• **YOUR TASK**
According to the page on cleaning presidential data, which program is used to clean and prepare the dataset?
*** DOCUMENT TEXT Section Begins ***
DATA CLEANING -
PRESIDENTIAL DATA

Data Set: Press Here
GitHub File: Press Here

Overview:
This project focuses on cleaning and preparing a fabricated dataset in Excel, involving standardisation, formatting and the removal of unnecessary data. These steps are essential for ensuring that the dataset is well-structured and ready for analysis. The project serves as an introductory project in data cleaning, using various Excel techniques.

Key Skills Used:
Removing Duplicates
Text Functions: UPPER, LOWER, PROPER, TRIM
Filtering and Sorting
Data Formatting: Number and Date formats
Data Standardisation
Data Reduction: Removing unnecessary columns and rows

Dataset Description:
• The dataset includes fake, fabricated data from a fictional context, designed to simulate real-world datasets.
• It contains fields like names, parties, dates, and prices, with typical inconsistencies often found in raw data such as duplicates, incorrect text formatting, and varied date formats.

Why This Project is Worth Doing:
• This project provides an essential introduction to data cleaning, a critical skill for data analysts.
• It showcases real-world Excel functions and techniques used in data preparation.
• Clean and standardised data is necessary for accurate analysis and insights, and this project helps establish the foundations for further analysis, reporting or visualisation tasks.

Step-by-Step Guide for Data Cleaning:

  1. Copy Data Sheet: Right-click on the active sheet → Click Move or Copy → Click OK.
  2. Remove Duplicates: Go to Data tab → Select dataset → Click Remove Duplicates → Confirm columns to check for duplicates → Click OK.
*** DOCUMENT TEXT Section Ends ***
*** RECORD SET Section Begins ***
Computed values

compound; symmetry; functional; remark; computed band gap [eV]; experiment
Sn2P2Se6; Pc; r2SCAN+rVV10; -; 1.63; band gap = 2.0 eV (77 K)
PdPt3Se4; Cmmm, orthorhombic; HSE06; -; 0.51; -
CaPr2O4; Pbam, orthorhombic; HSE06; 4f levels left out; 3.89; -
Ba2Ca(BO3)2; C2/m; HSE06; -; 6.48; -
PdTc(SO4)3; R-3, rhombohedral; r²SCAN; -; 2.01; -
TlPtO3; C2/m, monoclinic; HSE06; -; 2.66; -
VSiF6; Fm-3m, cubic; HSE06; -; 4.76; -
PbSnSeS; Pmc21, orthorhombic; HSE06; -; 1.38; -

DFT results

NiPdTe3 (P6_3mc) by HSE06 → computed electronic band gap 0.00 eV
TaVO5 (Pnma) by r²SCAN+U → volume 16.4 A^3/atom [observed: volume 16.19 Å³/atom (diffraction)]
Li5AgO4 (C2/m) by r2SCAN → magnetic moment per atom 0.00 μB per atom
GeSiSe4 (I-4) by r2SCAN → compression modulus 4 GPa
CdZn7Se8 (F-43m), (110) surface by r2SCAN → E_surf 0.40 J/m2
GdHfTaO6 (Pna2_1) by HSE06 → computed direct band gap 5.99 eV
Ruddlesden–Popper KLaTiO4 by HSE06 → computed direct band gap 4.25 eV [observed: band gap 4.09 eV (powder)]
NaDyO2 (I41/amd), (100) surface, against: CdTe by band alignment (HSE06, as a correction to r²SCAN+rVV10) (remark: 4f levels left out) → electron injection barrier from CdTe at the most stable face (HSE06) 4.55 eV, HSE06 hole injection barrier from CdTe at the lowest-energy surface -0.25 eV, barrier height min(Φe, Φh) from CdTe at the HSE06 level -0.25 eV
Cs3Sr2Ta3O10 (P2_1/m) by r²SCAN+rVV10 → formation energy -2.92 eV/atom
SrAg2GeS4 (I-42m) by r2SCAN → crystal density 4.64 g/cm3, energy relative to competing phases -21 meV atom⁻¹, E_coh 3.77 eV/atom [observed: density 4.688 g/cm³ (tetragonal, calculated from X-ray cell)]
Cd2Zn2PSe2Br (P2221) by r²SCANh → formation energy -0.69 eV/atom
LaThNiN (Cmcm), (111) slab, no spin by LDA → E_surf 1.15 J/m2
MgCdS2 (R32), (12-32) surface by r2SCAN → E_surf 0.38 J/m2
lithium triniobate (LiNb3O8) (P2_1/c) by r2SCAN → volume 11.5 A^3/atom [observed: volume 11.40 Å³/atom (diffraction)]
CuCdZnTe3 (P-3m1), (0001) slab by r²SCAN+rVV10 → work function φ 6.06 eV
TaAg6Al2 (I4/mmm), (001) surface by the study of adsorption in HSE06+D4 (starting from r²SCAN's structures) → energy of adsorption of oxygen from D4-corrected HSE06 1.34 eV
tetragonal thallium indium diselenide (I4/mcm) by LAK → volume 31.2 A^3/atom [observed: volume 27.90 Å³/atom (diffraction)]
Al6CON4 (P2_1) by HSEsol → volume 10.5 A^3/atom
LiAcMgN2 (P2/m) by r2SCAN → electronic part of the relative permittivity at the r²SCAN level 6.34
lanthanum(III) telluride (La2Te3) (Fddd) by r²SCAN+rVV10 → magnetic moment per atom 0.00 μB per atom
CaPb2Y7Bi6Te24 (R3m) by r²SCAN+rVV10 → crystal density 6.46 g/cm3, E_coh 3.75 eV/atom, density of states at the Fermi level 0.451 per eV per atom
anti-Ruddlesden-Popper Ca4P2O by r²SCAN+rVV10 → formation energy -1.93 eV/atom
famatinite-type InGa3P4 (I-42m) by HSE06+D3 → computed electronic band gap 2.25 eV
anhydrous carnotite (KUVO6) by DD-r²SCANH with spin-orbit coupling → difference between the lowest direct and fundamental band gaps (E_dir − Eg) in DD-r2SCANH 0.00 eV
*** RECORD SET Section Ends ***
• **ANSWER SECTION**
Excel